So they are very, very different movies. But rewatching The Crow recently in anticipation of the remake, I was struck by some surprising similarities to Wiseau’s famously disastrous domestic drama. Consider, for example, some of the imagery in the sequence embedded below, as the recently revived Eric Draven (played by the late Brandon Lee) flashes back to his life with his beloved Shelly prior to their murders.

What little we see of Eric and Shelly’s relationship mostly transpires in a single room lit by candles. They laugh and embrace. They tell each other how much they love each other. Then suddenly Sarah, a young and ostensibly parentless girl who’s friends with Eric and Shelly, is there. She admires Shelly in her wedding dress. She sniffs a bouquet of roses in slow-motion.

Director Alex Proyas’ impressionistic montage blends together romantic scenes with moments where Eric, Shelly, and Sarah act like a surrogate family. In one shot, Sarah and Shelly are having a pillow fight; in the next Eric and Shelley are flirtatiously spraying each other with shaving cream.

Compare this moment to one of the stranger elements of The Room. Wiseau stars as Johnny, a banker madly in love with his girlfriend Lisa, who will ultimately betray him and sleep with his best friend Mark. Johnny and Lisa have an inexplicable relationship with Denny, their neighbor, whose exact age is nebulous at best. The actor looks like a mature adult, but the characters treat him like a minor — which makes it even weirder when he interrupts Johnny and Lisa bedroom foreplay by inserting himself into their pillow fight. (Lisa later tells her mother Johnny “wanted to adopt Denny” because “it’s really a tragedy how many kids out there don’t have parents.” Kids in their mid-to-late 20s?)

The way these sequences are staged, shot, and edited are totally different, because one was made by Alex Proyas and one was made by Tommy Wiseau. But if you look at them side by side, it’s hard not to note similarities. All the same elements are there; right down to the curious fixation on roses. If you watched The Crow while doing something else, and then decided to pay homage to it (or rip it off), and you were so unsure about moviemaking logistics that you were confused about the difference between film and digital video, you might wind up with the Johnny/Lisa/Denny scene from The Room.
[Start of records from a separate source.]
InAl5P3As3 (P3m1)

The starting structure is that of AlAs (P6_3/mmc), with 1/6 of the Al replaced by In and 1/2 of the As replaced by P in one ordered arrangement.

Structure relaxed by r2SCAN in the program VASP. Also run on that structure: rMGGAC (VASP). Relaxed separately: PBEsol (VASP) and the machine-learned potential PET-OMAD-S.

Computing times, on virtual CPUs of a shared Intel Xeon server
Method | k-points | One run
r2SCAN (VASP) | 10×10×2 | not given
r2SCAN (GPAW) | 10×10×2 | 6.8 min on 8 CPUs
PBEsol (VASP) | 10×10×2 | not given
rMGGAC (VASP) | 10×10×2 | not given
MS2 (VASP) | 10×10×2 | not given
HSE06 (VASP) | 10×10×2 | not given
PET-OMAD-S | n/a | under 1 s on 1 CPU
One run is the wall time to compute the 12-atom cell from scratch, at fixed geometry with those k-points, plus any analysis of its bands, orbitals and charges, which differs between methods. HSE06 (VASP) takes its exact exchange from every second k-point along each axis.

The formation energy's elemental references include orthorhombic P. rMGGAC is the meta-GGA MGGAC with a revised correlation, which also depends on the kinetic energy density. The density of states is a broadened average over interpolated bands, and can be 20% or more from the value at the Fermi level itself.

The crystal is trigonal (P3m1). Its primitive cell in extended XYZ format, in Å:
12
Lattice="1.8508 -3.2056 0 1.8508 3.2056 0 0 0 18.0306" pbc="T T T"
Al 0 0 3.224
Al 0 0 0.213
Al 0 0 8.868
Al 0 0 6.047
Al 0 0 11.858
P 1.851 1.069 4.614
P 1.851 -1.069 7.435
P 1.851 -1.069 13.179
As 1.851 -1.069 1.714
As 1.851 1.069 10.321
As 1.851 1.069 16.776
In 0 0 14.919

Property | r2SCAN | PBEsol | PET-OMAD-S | rMGGAC
Formation energy (eV/atom) | −0.300 | −0.258 | −0.262 | n/a
Bulk modulus (GPa) | n/a | n/a | 91 | n/a
Density of states within 0.4 eV of E_F (states/eV per atom) | 0.20 | 0.25 | n/a | 0.16

The tight-binding model GFN1-xTB has no result, as it failed a test of convergence.

At 0 K, PET-OMAD-S finds no imaginary vibration in a supercell of 48 atoms.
Trigonal Rb4CrPtF12 from first principles

Rb4CrPtF12 was modelled from K4MnPtF12 (R-3m; itself made from Cs2MnF6 by substitution) by replacing Mn by Cr, then replacing K by Rb.

Structure relaxed by PBE in a DFT program. Relaxed separately: the machine-learned potential PET-OMat-S.

Computing times, on virtual CPUs of a shared Intel Xeon (Granite Rapids) server
Method | k-points | One run
PBE | 6×6×6 | 2.4 min on 4 CPUs
r2SCAN | 6×6×6 | 2.3 min on 4 CPUs
HSE06 | 3×3×3 | 4 min on 6 CPUs
PET-OMat-S | n/a | under 1 s on 1 CPU
One run is the wall time to compute the 18-atom cell from scratch, at fixed geometry with those k-points, plus any analysis of its bands, orbitals and charges, which differs between methods.

The spins were started parallel, and another order may lie lower.

The crystal is trigonal (R-3m). Its primitive cell in fractional coordinates:
a, b, c = 6.219, 6.219, 10.778 Å; α, β, γ = 106.77°, 106.77°, 60°
F 0.1652 0.6114 0.3879
F 0.8949 0.8949 0.1047
F 0.6114 0.6114 0.3879
F 0.315 0.8949 0.1047
F 0.8949 0.315 0.1047
F 0.6114 0.1652 0.3879
F 0.685 0.1051 0.8953
F 0.3886 0.3886 0.6121
F 0.1051 0.1051 0.8953
F 0.8348 0.3886 0.6121
F 0.3886 0.8348 0.6121
F 0.1051 0.685 0.8953
Rb 0.3741 0.3741 0.1224
Rb 0.1241 0.1241 0.3723
Rb 0.8759 0.8759 0.6277
Rb 0.6259 0.6259 0.8776
Cr 0 0 0
Pt 0.5 0.5 0.5

Cr has 6 F at 1.85 Å; Pt has 6 F at 1.97 Å.

Property | Method and value
Formation energy (eV/atom) | PBE gives −2.460
Spin moment per atom (μB) | PBE gives 0.11
Volume per atom (Å³) | PBE gives 18.91, PET-OMat-S gives 18.73
Bulk modulus (GPa) | PET-OMat-S gives 16

It has no band gap in PBE.

At 0 K, PET-OMat-S finds no imaginary vibration in a supercell of 72 atoms.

Certainly it would not be out of character for Wiseau to pay homage to (or rip off) films he admired. The Room’s most famous moment — Wiseau howling “You’re tearing me apart, Lisa!” — is also the most famous moment in James Dean’s Rebel Without a Cause, when he moans the same line (minus the Lisa part) to his squabbling parents.

Wiseau has long acknowledged his James Dean fandom. (In The Disaster Artist, the fiction film about the making of The Room, James Franco’s Wiseau and his co-star and pal Greg (Dave Franco) visit the site of Dean’s fatal traffic accident to pay their respects.) Wiseau doesn’t look like Dean in The Room. But with his long black hair and preference for back shirts and jackets, he does look a little like Brandon Lee in The Crow — minus the black-and-white face paint, of course.

Again, the two films are clearly not 1:1. That said, both movies are, at their cores, tragic romances and fantastical revenge stories. Both are set in extremely artificial realities; The Crow takes place in Detroit, but you wouldn’t know it from the bleakly art-directed sets, it seems like a fictional reality where the sun never shines and half the city is perpetually on fire. The Room’s location is ostensibly San Francisco, but it was shot on a dingy green screen and a couple shabby sets in Los Angeles. It feels like Wiseau saw The Crow, liked it, absorbed a few stray elements from it, and threw them into the pot of melodramas and romances he drew from when writing The Room screenplay.

I did look around to see if Wiseau ever mentioned being a fan of The Crow. I didn’t turn anything up, although I did find a Reddit page filled with illustrations of Tommy Wiseau as the Crow. That alone makes me feel like I’m on to something. I’m gonna go out back and toss around the football in the alley while I contemplate what this all means.

The Crow remake (starring Bill Skarsgård, not Tommy Wiseau) is scheduled to open in theaters on August 23.